The son of Harry Percy King and Winifred Elizabeth née Paulet, King was educated at Cheltenham College and King's College, Cambridge (where he was the university's correspondent to the Sunday Times, 1928–30). He then entered the Inner Temple, London. He was Assistant Master at Bedford School, taught at Craigend Park School, and became Headmaster and Warden of Clayesmore School, 1935–1950. He revitalised a financially failing Clayesmore, bringing with him some pupils from Craigend Park, and managing the school in an energetic and proactive way, putting it on the Headmasters' Conference List, and generally on the map. During World War II he served in the Gloucestershire Regiment from 1940 and was promoted Acting Lieutenant-Colonel in 1941.

King was originally Labour Party Member of Parliament for Penryn and Falmouth from 1945 to 1950, and served as Parliamentary Secretary at the Ministry of Town and Country Planning 1947 to 1950. When his constituency was abolished for the 1950 general election he contested Poole in 1950 but lost.
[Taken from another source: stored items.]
Simulation summary

[LDA] Mg3YZn3 in P63/m, (0001) surface, 11.4 Å film (remark: doubtful: it includes the strain energy of another functional's geometry): surface formation energy = 1.12 J m⁻²
[PBEsol] Hf4Ta4Ga3Si in P2: mean atomic volume = 17.4 Å3/atom
[rev-vdW-DF2] HfNbV2C4 in R3m, substitutional B impurity at the C site (B_C) (site 8 of 8), 12.5% B: mean density of states in a window of roughly ±0.4 eV centred on EF = 0.422 states/eV per atom
[HSE06] TiV2C2 in R-3m, (11-20) surface, 10.3 Å film: mean density of states in a window of roughly ±0.2 eV centred on EF = 0.338 states/eV per atom
[r2SCAN] Rb2TeCl4I2 in I4/m: average electron effective mass = 0.66 m₀
[r2SCAN] Hf4C3O in Cmmm, neutral vacancy on the C sublattice (V_C) (site 1 of 2), 32-atom cell: mean density of states in a window of roughly ±0.4 eV centred on EF = 0.262 states/eV per atom
[HSE06] SrGaNbO5 in C2/c: onset of the high-absorption region (α ≥ 10/μm) = 5.369 eV, reflectance at 589 nm = 10.44 %, optical constant n at 589 nm = 1.954, k at 589 nm = 0.000, optical constant n at 193 nm = 2.040, k at 193 nm = 1.087
[HSE06] AgNO3 in P21212: mean atomic volume = 14.1 Å3/atom; vs experiment: AgNO3 (Pbca): volume = 12.97 Å³/atom (diffraction)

compound	symmetry	method	formation energy from the elements [eV per atom]
Y3NiSn3	C2/m	DFT (r2SCAN)	-0.78
Hf2Nb3Ge4	Pnma, No. 62	DFT (r2SCAN)	-0.69
CdSn23O36	P1, No. 1	rev-vdW-DF2	-1.57
K2Pb2O3	I213, No. 199	DFT (r2SCAN)	-1.42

First-principles data

Formula	Space group	Method	Hole mass (harmonic mean over directions) [m_e]
Cs2Ge2BrCl5	Cm, #8	TASK	1.076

King defected to the Conservative Party in 1951 and contested Southampton Itchen in 1959. In 1964, he stood in South Dorset and unseated Labour's Guy Barnett, who had gained the seat in a by-election two years earlier.

He was a member of parliamentary delegations to Bermuda and Washington DC in 1946, Tokyo 1947, Cairo and the Middle East 1967, Jordan and the Persian Gulf 1968, Kenya and the Seychelles 1969, Malta 1970 (leader), and Malawi 1971 (leader). He was a member of the Select Committee on Overseas Aid in 1971, and Chairman of the Food Committee 1971–73. King served as MP for South Dorset until he retired in 1979.
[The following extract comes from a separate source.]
First-principles data

Calculations on the etch step (*O)3SiH + HF(g) + H2O(g) → (*O)3SiF + H2(g) + H2O(g) (HF replacing H, with H2O as the proton's relay) on α-cristobalite SiO2(101) with 4.9 Si-H per nm² (periodic slab with a lateral area of 1.63 nm²) with HSE06-D3(BJ)//r2SCAN+rVV10 with a ωB97M-V cluster correction (remark: r2SCAN+rVV10 missed its lab check on barriers) yield an activation barrier (from the adsorbed state) of 1.37 eV, a transition-state energy (relative to the separated reactants) of 0.66 eV and a reverse barrier (from the adsorbed products) of 2.30 eV.
Calculations on the reaction BH3(g) + H* → BH2* + H2(g) (exchange with a surface group; the two bonds swap partners) at a surface Si atom on H-covered Si(001)-2×1, strained by +3.0% in its plane (2.51 nm² cell) with RPBE//r2SCAN+rVV10 (remark: not checked against measurements; a higher saddle may lie on the way; the saddle covers only a later part of the step) yield an activation barrier (from the adsorbed state) of 0.64 eV, a transition-state energy (relative to the separated reactants) of 0.14 eV, a reverse barrier (from the adsorbed products) of 0.03 eV and an overall barrier (largest rise from any state to a later one, desorption included) of 0.64 eV.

King was a long-standing member of the Primrose League, and a Vice-President of the Conservative Monday Club from about 1974 until his death in 1994 aged 86.

Publications

  • King, Evelyn, with J. C. Trewin, Printer to The House - biography of Luke Hansard. London, 1952.

References

  • Times Guide to the House of Commons, 1951, 1966 & October 1974, London
  • Leigh Rayment's Peerage Pages
  • Dod's Parliamentary Companion 1979, 160th edition, London.
  • Black, A & C, Who's Who, London. (Various editions).